High Availability - Master is DEAD. What is my next step to troubleshoot?

Hi-

Last night I got an automated email from the Sophos UTM (9.601-5) which is running with a pair of SG125s in HA mode that HA mode was recovered -- just one email. Thats unusual as the only time I get these kinds of emails is during a manual firmware Up2Date and then I get several as the HAs update and synch and go back to production status. I checked HA status and it was fine. Chalked it up to a glitch or momentary hickup.

This morning, the Primary device (which is physically 192.168.0.1 and the WebAdmin address) is currently in SLAVE mode with a DEAD status, and I have all kinds of HA automated emails about one UTM being down and the other recovering for it etc etc etc.

As you can see, the BackupSophos (which is physically 192.168.0.20 but now being accessed by LAN's 192.168.0.1 since its now in Master state) is running the show.  I checked the boxes and there are lights on both UTMs so the PrimarySophos is not without juice -- status indicator lights are flashing on it just like the backup box (which is now operating in primary mode). 

I dont want to screw something up, so what are my first steps to troubleshoot and see if I can get the problematic UTM synched back up properly and in MASTER mode again?
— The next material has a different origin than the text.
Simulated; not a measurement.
{"formula": "PtCrTaO6", "space_group": "P4_2nm", "property": "altermagnetism and spin splitting", "method": {"name": "r²SCAN+U (U = 1 eV on Cr)", "program": "dft", "known_error": "Its classing of a given order agreed with a second analysis for all 137 antiferromagnets in our tests, so it is as sure as the calculated order and structure."}, "notes": ["These values belong to the calculated collinear order, which may well not be the real one, and another order would have others.", "In the calculated order, spins are opposed in half of the Cr–Cr pairs at 4.62 Å and in half at 5.64 Å. The real crystal's pattern can be another.", "The values leave out spin–orbit coupling.", "The remaining notes are on the crystal's structure and ground state.", "In our tests on oxides, the gap in r²SCAN with a U missed measured ones by 0.5 eV on average, and was about as often too wide as too narrow.", "r²SCAN+U can choose the wrong magnetic order, or give one to a crystal that really has none."], "structure": {"cell": {"a": 4.621, "c": 9.185}, "sites": [["Pt", "2a", 0, 0, 0], ["Cr", "2a", 0, 0, 0.3341], ["Ta", "2a", 0, 0, 0.6657], ["O", "4c", 0.1934, 0.1934, 0.1695], ["O", "4c", 0.1951, 0.1951, 0.5031], ["O", "4c", 0.1972, 0.1972, 0.8292]], "relaxed_in": "r²SCAN+U (U = 1 eV on Cr)", "starting_structure": "a calculated one from the Alexandria database"}, "values": {"is_altermagnet": false, "largest_spin_moment_within_a_sphere_μB": 2.4, "best_other_order_less_best_altermagnet_meV_per_magnetic_atom": -2.8}, "ground_state": {"method": "r²SCAN+U", "program": "dft", "energy_above_hull_meV_per_atom": 13, "magnetic_order": "antiferromagnetic"}, "notes_on_the_results": {"notes": ["It isn't an altermagnet, since a translation takes one spin's atoms to the other's, which makes the two spins' bands the same at every k-point. Of the orders that were searched, the best altermagnet lies 2.8 meV per Cr higher."]}}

Possible options as I see it:

1. Reboot the BackupSophos in the WebAdmin in the HA panel, but Im not sure this will have any affect on the dead UTM?

2. Physically reboot the problematic box with the power button (it has power to it and appears to have good status lights)

3. Replace the network cable attaching the problematic box to the LAN from eth0 (I see good lights however)

4. Replace the network cable chaining the Primary and Backup boxes from their DMZ ports (I see good lights however).

 

Not sure what my chess moves should be and in what order. Any advice. I have not done any Firmware Up2Dates recently so I dont believe that would affect anything. Not sure if a automated Pattern Up2Date could cause this or if I legitimately have a malfunctioning Primary UTM.

 

  • If you have physical access to that device, try to power off and reboot the dead device.

    If the device is under warranty do RMA process. If not try to find the fault.

    Try to use a console cable (not sure which one is possible at SG125) a tell us about the output. Maybe try to reinstall the dead UTM with iso.

    Don’t shut down the active device!

    Best regards

    Alex

  • In reply to Alexander Busch:

    Welp. A forceful unplug/reboot of what was the primary SG125 seems to have done the trick.  Once it started back up, the SYNCH status showed in the HA area of WebAdmin.  It was synching while the BackupSophos was still running a MASTER. Once they synched up, they switched positions and PrimarySophos (the problematic one that was rebooted) changed from SLAVE to MASTER and BackupSophos slid back into its customary SLAVE role.  So, Humpty Dumpty is back together again. But not sure why the Primary SG125 went dead to begin with. I ruled out cabling.  Maybe a Pattern Up2Date didnt load properly and caused it to FUBAR, forcing a rollover to the backup?  I had not made any changes in the WebAdmin for weeks so it was not my doing. Either hardware failed or some automatic update failed. Lets see if it happens again....

     

  • In reply to UDPride:

    Glad to hear. So you see your HA is perfectly working. And keep that in memory, if this node is failing again you should examine this more deeply.

    Best regards

    Alex

  • In reply to UDPride:

    With two identical pieces of hardware, I normally recommend to not choose a preferred master.

    Cheers - Bob